Fifty-nine people were detained while trying to demonstrate at Place de la Nation in eastern Paris, as were two others while traveling there from Britain and Belgium, said Nicolas Lerner, chief of staff for the Paris police chief.
The arrests come amid in a rising, if small, groundswell of controversy over Monday’s start of an official ban of garments that hide the face, which includes Muslim veils such as the slit-eyed niqab and the full face-covering burqa. Women who disobey the law risk a fine, special classes and a police record.
Most of the would-be protesters were released after being taken to police stations, though six remained in custody — mostly on suspicion of being in France illegally, Lerner said.
The two would be protesters who had tried to arrive from Britain and Belgium were known to French authorities. Police were under existing orders to stop and expel them, if they tried to reach France, Lerner said.
Secular France has been in the throes of a debate about the role of religion in its society. Many Muslims have felt stigmatized by a 2004 law that banned Islamic headscarves in classrooms and during the intense debate that preceded the adoption of the face-veil ban last year.

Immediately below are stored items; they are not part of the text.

Relaxed structures: amorphous SiO2/HfO2 with an oxide layer of 50% Al and 50% Mo

Each slab has the added oxide between SiO2 below and HfO2 above. Learned potentials melted, quenched and relaxed it. DFT then relaxed only its middle, for up to 12 steps.

A slab (Al4Hf24Mo4O114Si24), relaxed in r2SCAN:
170
Lattice="10.5 0 0 0 10.5 0 0 0 30" pbc="T T F"
O 10.183 8.895 5.32
O 0.717 1.18 5.543
O 9.416 6.224 5.591
O 10.373 3.712 5.669
O 7.665 4.291 5.941
O 4.187 0.811 6.038
Si 0.645 10.102 6.015
O 5.076 3.48 6.083
Si 9.2 7.764 6.086
O 7.568 8.087 6.14
O 2.51 2.918 6.22
Si 9.216 4.729 6.245
O 2.205 9.547 6.171
Si 0.905 2.618 6.346
O 4.89 8.663 6.493
Si 3.995 2.358 6.612
Si 6.223 4.49 6.688
O 5.842 6.102 6.65
Si 3.746 9.859 6.711
Si 6.169 7.696 6.949
O 10.27 10.38 7.348
O 9.73 7.758 7.621
O 9.373 4.705 7.875
O 0.59 2.769 7.966
O 4.166 2.169 8.232
O 6.368 3.982 8.216
O 3.679 10.112 8.331
Si 9.988 9.17 8.362
O 6.127 0.39 8.513
O 6.428 7.874 8.572
Si 10.389 3.931 8.887
Si 4.596 0.791 8.994
O 0.977 9.071 8.982
O 8.571 9.499 9.039
Si 7.504 0.181 9.341
O 8.375 1.544 9.27
O 1.067 4.97 9.252
Si 6.255 4.369 9.763
O 2.664 7.145 9.823
O 7.01 5.762 9.978
Si 6.632 7.317 10.083
O 9.714 3.463 10.279
O 4.725 4.442 10.283
Si 1.55 8.276 10.301
Si 1.676 5.926 10.372
O 4.429 1.069 10.548
Si 8.448 2.506 10.57
O 7.041 3.293 10.677
O 6.946 10.448 10.827
O 0.573 7.055 10.892
O 5.235 7.516 10.887
O 7.778 7.903 11.089
O 2.401 4.96 11.45
O 1.951 9.303 11.495
Si 3.935 4.492 11.702
O 8.553 1.616 11.928
Si 4.495 1.473 12.114
Si 7.343 0.556 12.284
O 3.994 3.004 12.353
Si 4.96 7.199 12.457
O 4.595 5.63 12.655
Si 7.711 8.134 12.7
O 3.512 0.427 12.832
O 5.969 1.278 12.755
Si 2.831 9.467 12.864
O 3.812 8.199 12.97
O 7.785 9.717 13.081
O 6.32 7.521 13.273
O 8.895 7.344 13.431
O 0.992 7.516 13.93
O 2.137 9.604 14.349
Si 10.095 6.861 14.357
O 7.985 1.491 14.491
O 9.98 5.319 14.817
O 9.929 9.982 14.884
O 0.09 2.257 15.266
Mo 9.308 0.985 15.441
O 2.693 4.477 15.565
Mo 1.248 8.6 15.636
O 5.21 5.091 15.77
Al 1.347 3.288 15.884
O 10.166 7.546 15.933
O 2.664 2.173 16.237
O 7.705 6.504 16.251
O 2.395 7.629 16.355
O 5.21 2.553 16.493
O 8.136 3.809 16.744
Mo 3.964 3.868 16.682
Hf 9.409 5.354 16.756
O 1.329 10.066 16.936
Mo 6.127 6.176 17.008
O 5.237 7.594 17.046
Al 2.804 0.643 17.068
O 8.415 0.768 17.056
O 0.586 4.236 17.14
O 4.335 10.399 17.227
Hf 7.011 2.308 17.316
O 4.936 4.932 18.03
O 3.006 3.676 18.31
O 10.099 6.218 18.581
O 2.466 1.001 18.787
O 6.984 6.034 18.801
O 6.467 0.888 18.854
O 6.531 8.824 18.933
O 9.831 8.847 18.877
O 6.782 3.375 18.971
Hf 4.778 9.847 19.044
Hf 1.002 4.755 19.13
O 2.864 8.944 19.092
O 9.882 0.881 19.18
O 9.54 3.886 19.319
O 2.751 5.921 19.268
Hf 1.027 9.948 19.273
Hf 8.203 9.984 19.313
Al 4.124 4.761 19.592
Al 7.934 4.529 19.787
O 1.217 3.178 20.421
O 4.463 3.213 20.447
Hf 6.468 7.317 20.444
Hf 9.872 7.291 20.388
Hf 2.824 1.942 20.491
Hf 6.302 2.092 20.538
Hf 2.887 7.473 20.515
Hf 9.782 2.268 20.572
O 4.721 8.37 20.628
O 1.048 8.427 20.705
O 4.581 0.646 20.779
O 8.173 8.461 20.752
O 8.009 0.679 20.946
O 0.851 5.851 20.926
O 4.766 5.856 20.86
O 8.147 5.894 20.933
O 1.217 0.612 20.994
O 7.957 3.212 21.075
O 2.844 1.788 22.598
O 6.343 1.785 22.599
O 9.849 1.79 22.6
O 2.842 7.037 22.597
O 6.347 7.034 22.595
O 9.854 7.039 22.598
O 2.84 4.51 22.795
O 6.343 4.507 22.792
O 9.844 4.51 22.791
O 2.845 9.76 22.798
O 6.344 9.757 22.792
O 9.846 9.76 22.797
Hf 1.095 0.375 23.084
Hf 4.593 0.373 23.083
Hf 8.093 0.372 23.084
Hf 1.093 5.627 23.081
Hf 4.591 5.622 23.077
Hf 8.092 5.622 23.079
Hf 2.84 3.037 24.184
Hf 6.34 3.036 24.183
Hf 9.843 3.039 24.184
Hf 2.844 8.286 24.184
Hf 6.344 8.284 24.181
Hf 9.847 8.288 24.186
O 1.093 1.745 24.557
O 4.592 1.74 24.557
O 8.089 1.741 24.555
O 1.089 4.187 24.61
O 4.592 4.182 24.605
O 8.092 4.183 24.606
O 1.094 6.993 24.557
O 4.595 6.989 24.55
O 8.094 6.99 24.55
O 1.096 9.436 24.614
O 4.596 9.43 24.608
O 8.092 9.432 24.609

A slab (Al4Hf24Mo4O114Si24), relaxed in r2SCAN:
170
Lattice="10.5 0 0 0 10.5 0 0 0 30" pbc="T T F"
O 1.71 0.561 5.409
O 2.025 3.406 5.537
O 8.828 3.955 5.848
O 2.77 6.049 5.799
O 9.518 6.581 5.789
O 4.935 7.755 5.912
O 2.35 8.626 5.917
O 10.242 9.147 5.883
Si 1.447 2 6.13
O 10.325 1.927 6.253
Si 1.227 9.735 6.253
O 7.623 1.511 6.358
Si 3.375 7.465 6.367
Si 2.111 4.739 6.513
O 7.717 8.217 6.464
Si 8.882 2.516 6.625
Si 9.522 5.212 6.632
Si 9.323 7.994 6.571
Si 6.15 8.318 6.884
O 0.576 4.932 7.011
O 5.924 9.937 6.976
Si 6.875 0.625 7.524
O 2.175 1.933 7.588
O 3.033 4.495 7.809
O 1.116 10.161 7.842
O 8.635 5.38 7.999
O 3.365 7.484 7.993
O 9.944 7.774 8.078
O 8.842 2.826 8.223
O 5.944 7.46 8.264
O 8.086 10.448 8.369
O 5.98 1.523 8.516
Si 1.67 0.915 8.74
Si 8.258 4.146 8.975
Si 4.543 7.228 9.082
O 6.67 3.954 9.198
Si 3.325 4.423 9.373
O 0.666 1.871 9.644
Si 5.772 2.696 9.586
O 2.902 0.533 9.721
O 4.238 3.131 9.722
O 4.213 5.737 9.688
Si 9.986 8.12 9.665
Si 8.671 10.022 9.841
O 10.294 9.743 9.876
O 8.391 8.394 10.06
O 1.931 4.209 10.188
O 8.741 4.397 10.461
O 4.634 8.045 10.458
O 0.405 7.183 10.618
Si 1.106 2.936 10.811
O 8.277 0.543 11.021
O 6.325 2.165 11.001
Si 2.951 0.798 11.325
O 6.111 9.837 11.292
Si 6.774 0.749 11.624
O 2.115 2.115 11.768
O 10.445 3.38 11.823
Si 5.487 8.431 11.784
Si 8.998 4.085 12.02
O 2.301 10.004 11.986
O 4.35 1.049 12.052
O 6.758 7.483 12.219
Si 0.564 7.043 12.278
O 8.489 5.448 12.732
O 1.009 5.564 12.76
O 9.608 7.67 12.752
O 8.236 3.022 12.985
Si 8.134 7.008 13
O 1.794 7.817 12.961
O 4.368 8.579 12.969
O 6.72 0.973 13.242
Si 2.795 9.039 13.175
O 3.693 3.9 13.749
Hf 4.6 1.981 13.8
Al 2.145 4.82 13.868
O 9.458 0.786 13.96
Mo 8.133 1.712 14.355
O 0.99 3.535 14.432
O 7.761 7.308 14.554
O 2.481 9.721 14.608
O 4.74 0.446 15.022
O 5.966 2.861 14.956
O 2.649 5.464 15.449
O 9.027 3 15.633
O 5.567 5.8 15.717
O 7.522 0.85 15.847
O 3.454 2.29 15.797
Hf 4.38 4.21 15.805
O 0.586 7.441 15.88
Mo 0.288 3.091 15.961
Hf 2.789 0.36 16.16
Mo 7.09 6.694 16.182
O 0.952 1.511 16.298
Hf 5.736 1.377 16.63
O 8.257 5.633 16.777
O 0.772 4.368 17.105
Al 2.123 5.626 17.138
O 6.811 8.035 17.23
O 9.283 9.245 17.155
Mo 0.246 8.213 17.349
O 5.523 3.209 17.434
O 4.381 10.459 17.365
O 1.485 9.687 17.507
O 3.525 4.719 17.714
O 2.131 7.024 18.191
O 10.025 6.861 18.337
O 6.628 0.8 18.563
Al 4.974 4.396 18.664
O 6.11 5.687 18.697
O 2.58 1.128 18.832
O 9.991 1.062 18.772
Hf 8.432 10.129 18.893
Hf 4.117 10.099 19.294
Al 1.095 10.451 19.253
O 4.824 8.322 19.625
O 10.293 9.184 19.595
O 7.836 8.46 19.804
O 2.424 9.241 19.93
O 8.054 3.22 19.987
O 4.656 3.26 19.987
O 1.044 3.458 20.085
Hf 6.318 6.991 20.101
Hf 2.827 7.261 20.131
Hf 6.493 2.086 20.224
Hf 2.685 2.441 20.318
Hf 9.856 2.375 20.285
Hf 9.663 7.323 20.266
O 8.104 0.746 20.715
O 4.661 0.816 20.74
O 4.435 6.086 20.734
O 1.042 6.479 20.723
O 1.061 0.962 20.798
O 8.114 6.116 20.767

The measure forbids women to hide their faces in public places, even in the streets. Violators could face a fine of €150 ($215) or a citizenship course — or both. Anyone found forcing a woman to cover her face risks a year in prison and a €30,000 fine ($43,000), and possibly twice that if the veiled person is a minor.
Authorities estimate at most 2,000 women in France wear the outlawed veils. France’s Muslims number at least 5 million, the largest such population in western Europe.